Radford opens the book with a run down of the origins of the Chupacabra mystery before describing the folklore surrounding the creature. Radford settles on the Chupacabra essentially being a vampire and stories of the creature stemming from vampire lore, and radford does a fascinating job describing a history of old world and new world vampires. He also throughly investigates and analyzes the place of Chupacabra in the both the Spanish speaking and English speaking worlds.
Radford also devotes a portion to the book to the search for the chupacabra, but where many authors and armchair investigators would be content to analyze the searches and results conducted and retrieved by others,(Which Radford does as well) Radford actually goes to investigate for himself. Radford spent some time searching for the creature in Nicaragua, a region known for more recent sightings of the mystery creature.
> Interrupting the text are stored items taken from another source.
We ran rev-vdW-DF2 on MoOCl4 adsorbed on the clean Cu(111) surface (adsorbed without dissociation, 1.14/nm²) (remark: at best metastable, as a reacted form is lower in r2SCAN+rVV10) and found that its shortest Cl(adsorbate)-Cu(surface) bond length is 2.38 angstrom.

Simulation summary

Ti₄TaGe₃ (I4/mcm, no. 140) by r2SCAN meta-GGA → interband contribution to ε2 at 3 eV 16, interband contribution to ε2 at 5 eV 9.1
Zr₂Ni₁₂P₇ (P6̄, no. 174) by r2SCAN meta-GGA → interband contribution to ε2 at 0.5 eV 99, interband contribution to ε2 at 0.75 eV 52, interband contribution to ε2 at 1 eV 37, interband contribution to ε2 at 1.25 eV 32, interband contribution to ε2 at 1.5 eV 23, interband contribution to ε2 at 2 eV 15
YSc₃Al₄ (Pmma, no. 51) by r2SCAN meta-GGA → interband contribution to ε2 at 3 eV 15, interband contribution to ε2 at 5 eV 6.9
TaVFe₄ (F4̄3m, no. 216) by r2SCAN meta-GGA → interband contribution to ε2 at 0.5 eV 79, interband contribution to ε2 at 0.75 eV 52, interband contribution to ε2 at 1 eV 39, interband contribution to ε2 at 1.25 eV 38, interband contribution to ε2 at 1.5 eV 42, interband contribution to ε2 at 2 eV 29
V₆CoGa (Pm3̄, no. 200) by r2SCAN meta-GGA → interband contribution to ε2 at 0.5 eV 88, interband contribution to ε2 at 0.75 eV 62, interband contribution to ε2 at 1 eV 77, interband contribution to ε2 at 1.25 eV 64, interband contribution to ε2 at 1.5 eV 46, interband contribution to ε2 at 2 eV 32
Ag₄BiP₁₀ (R3m, no. 160) by r2SCAN meta-GGA → interband contribution to ε2 at 3 eV 11, interband contribution to ε2 at 5 eV 11
PdCu₆Zn₂ (C2/m, no. 12) by r2SCAN meta-GGA → interband contribution to ε2 at 0.5 eV 76, interband contribution to ε2 at 0.75 eV 32, interband contribution to ε2 at 1 eV 15, interband contribution to ε2 at 1.25 eV 6.9, interband contribution to ε2 at 1.5 eV 4.1, interband contribution to ε2 at 2 eV 5.0
Zr₄CO (P2/m, no. 10) by r2SCAN meta-GGA → interband contribution to ε2 at 3 eV 12, interband contribution to ε2 at 5 eV 8.6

First-principles data

Al2S2Te (C2/m) by SevenNet-l3i5+D3(BJ) (machine-learned potential) → volume 23.4 Å³/atom
NiSb2Tb (100) (P4/nmm), thickness t = 8.6 Å by HSE06 → magnetic moment 1.64 μB/atom
AlNaSe2 (010) (C2/c), thickness t = 13.2 Å by SCAN → ionization potential 6.21 eV
N2Zr3 (C2/m) by HSE06 → density of states within about 0.4 eV of the Fermi level 0.326 states/eV per atom
Al3Ru2 (101) (I4/mmm), thickness t = 6.0 Å by PBEsol → work function 4.09 eV
Al2InTi3 (101) (P4/mmm), thickness t = 8.4 Å by PET-MAD-S 1.6 (machine-learned potential) → surface energy 1.92 J/m2
Au2Sc2Zn3, film with its surfaces parallel to the (100) planes, thickness: approx. 9 Å, indexing: ordered cell by HISS → work function 3.70 eV
Si2CGe (C2), (100) surface, 12.0 Å film by HSE06 → ionization potential 5.28 eV
CGaMo2 MAX phase (10-10), thickness t = 7.9 Å by PBEsol → surface energy 2.85 J/m2
triiron tetraoxide (Fe3O4) (I4_1/amd), osmium atom occupying an iron lattice site (6-fold site), 1-in-12 replacement by r2SCAN+rVV10 (remark: doubtful: it includes the strain energy of another functional's geometry) → substitution energy 2.48 eV
Al2BaPt (11-20) (R3m), thickness t = 10.9 Å by r2SCAN → mean distance to the nearest neighbour 2.697 Å, distance between the film's outermost nuclei 10.04 Å, shortest distance between two atoms 2.452 Å
Zr5Zn (P4/mmm), (110) surface, 6.7 Å film by r2SCAN → density of states within about 0.2 eV of the Fermi level 1.359 states/eV per atom
FeIrCo4 (Pmmm), (110) surface, 4.1 Å film by HSE06 (remark: not the ground state) → density of states within about 0.2 eV of the Fermi level 0.289 states/eV per atom, spin polarisation near the Fermi level -39.74 %, largest spin moment on one atom 3.305 μB
Cd4Se3Te (Pm) by r2SCAN → lattice constant a 7.204 Å, lattice constant b 4.416 Å, lattice constant c 7.639 Å
MoSi3Ti4 (Cmmm) by r2SCAN → lattice constant a 5.640 Å, lattice constant b 11.63 Å, lattice constant c 3.594 Å
LaMgPd4Sc2 (11-20) (R-3m), thickness t = 9.1 Å by HSE06 → calculated band gap 0.00 eV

First-principles data

## InScN2 (R3m)
GGA-PBEsol results
configurational energy (P-4m2 ordering taken as zero): -3.593 meV/atom

## B1-molybdenum mononitride
r²SCAN+D3(BJ) results
DOS within ~0.2 eV of E_F: 0.827 states/eV per atom
average Fermi velocity: 6.158 10⁵ m/s
energy relative to the P63/mmc phase: 419.1 meV/atom

## orthorhombic WMo (Cmmm), +2% isotropic strain within the (010) plane
GGA-PBE results
volume per atom: 16 Å³ per atom

## orthorhombic TiVO4 (Pmmm)
GGA-PBEsol results
DOS within ~0.4 eV of E_F: 0.396 states/eV per atom
electron spin polarization in an energy window around E_F: 89.07 %
maximum local spin moment: 0.814 Bohr magnetons

## tetragonal Mn2AsCl (P4mm), +2.4% isotropic strain within the (001) plane
HSEsol results
net magnetization: 0.0 μB/atom

## kagome LuMn6Sn6, +2% isotropic strain within the (0001) plane
DFT-LDA results
volume per atom: 17 Å³ per atom

## TaNb3P4 (C2)
GGA-PBEsol results
lowest zone-center optical phonon frequency (negative if imaginary): 141.0 cm^-1

## monoclinic As2Sb2S3Te3 (Cm)
PBE+D3(BJ) results
volume per atom: 25 Å³ per atom

## eta-Cu2In (P6_3/mmc), pressurized to 5 GPa
r²SCAN results
calculated bandgap energy: 0.0 eV

## trigonal LaYSc2O6 (P3m1)
GGA-PBE results
remark: doubtful
harmonic mean of the directional hole effective masses: 1.264 m₀

## cubic hafnium(III) nitride (Fm-3m), pressurized to 9 GPa
AM05 results
remark: without LO-TO splitting
maximum zone-center phonon frequency (no LO-TO splitting): 525 cm^-1

## trigonal InGa5NAs5 (P3m1)
GGA-PBEsol results
density ρ: 5.447 g/cm3
average nearest-neighbor distance: 2.367 Å
cell parameter a: 3.930 Å
unit-cell edge length c: 19.42 Å
mean bond length between the N site and its 4 nearest neighbours: 2.270 Å

## tetragonal RuFe2Pd (P4/mmm), pressurized to 8 GPa
r²SCAN results
remark: doubtful
net magnetization: 0.0 μB/atom

## monoclinic ZrWO5 (Pm), +1% isotropic strain within the (001) plane
GGA-PBEsol results
volume per atom: 14 Å³ per atom

## colquiriite-type lithium strontium hexafluoroaluminate
GGA-PBE results
remark: doubtful
harmonic mean of the directional hole effective masses: 7.227 m₀

## safflorite (cobalt diarsenide) (Pnnm)
r²SCAN results
volume per atom: 15 Å³ per atom
lab value: CoAs2 (P21/c): volume 15.42 Å³/atom (diffraction)

## trigonal Mg2Zn2S3Se (P3m1)
GGA-PBEsol results
ΔE_f: -1.1 eV per atom

## cubic YScFe4 (F-43m)
GGA-PBEsol results
cell parameter a: 6.984 Å
density ρ: 6.964 g/cm3
average nearest-neighbor distance: 2.605 Å

## tetragonal Pt3Fe (P4/mmm)
GGA-PBEsol results
DOS within ~0.4 eV of E_F: 0.985 states/eV per atom
maximum local spin moment: 3.294 Bohr magnetons
lab value: Pt3Fe (Pm-3m): ordered moment 3.3 μB (for Fe, neutron diffraction)

## trigonal CdZn5OTe5 (P3m1)
SevenNet-l3i5 (machine-learned potential) results
volume per atom: 28 Å³ per atom

## hexagonal Mg3SSe2 (P-6m2)
HSE06@PBE results
calculated minimum direct energy gap: 2.751 eV

## rhombohedral Pb4SnSe5 (R-3m)
GGA-PBEsol results
cell parameter a: 4.293 Å
unit-cell edge length c: 52.61 Å
density ρ: 7.965 g/cm3
average nearest-neighbor distance: 3.029 Å
shortest center-to-vertex distance in the Se coordination polyhedron: 2.988 Å
d_max from Se to its first coordination shell: 3.053 Å

## orthorhombic NbNBr (Pmn2_1), +1.5% strain along [100], no Poisson relaxation
r²SCAN+D3(BJ) results
DOS within ~0.2 eV of E_F: 0.423 states/eV per atom
strain energy E_s: 2.317 meV/atom
tension-positive uniaxial stress: 2.280 GPa

## pyrochlore lead pyrotantalate (Fd-3m)
GGA-PBEsol results
calculated minimum direct energy gap: 1.704 eV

He throughly outlines and describes his experiences searching for the creature and his time in the jungle. Radford approaches all of his investigations from a grounded,rational and fair point of view.
“Tracking the Chupacabra” aims to not only track the creature, but also to attempt o solve the mystery. Radford is a skeptic, but approaches the topic with an open mind, always asking the question “What is this thing, and what else could it be?” Before jumping to the conclusion that its a mystery creature with no analogues in the fossil record or contemporaries in the animal kingdom. He points out problems in logic, and guides the reader through his thought process rather than just dismissing the subject. In reading the book one gets the feeling that Radford really did give the creature’s existence a fair shake, walks the reader through his investigation and outlines how it works. Radford is also transparent about how he comes to his conclusions about the Chupacabra.
I am a fairly skeptical person, and I am definitely prone to dismissing things I find absurd out of hand, which is not always popular in the Cryptozoology community. It could be easy for Cryptozoology fans to assume that Benjamin Radford, the managing editor for the Skeptical Inquirer and research fellow at “Committee for Skeptical Inquiry” is not going to give the Chupacabra and its existence the time of day, but my read of the book outlining his 5 year investigation is just the opposite. He takes all the tools he has as an investigator and asks difficult questions, tracks down primary sources, and analyzes the effect the creature has had on society. The book “Tracking the Chupacabra” is one hundred percent worth the read and time spent for anyone interested in the Chupacabra phenomenon.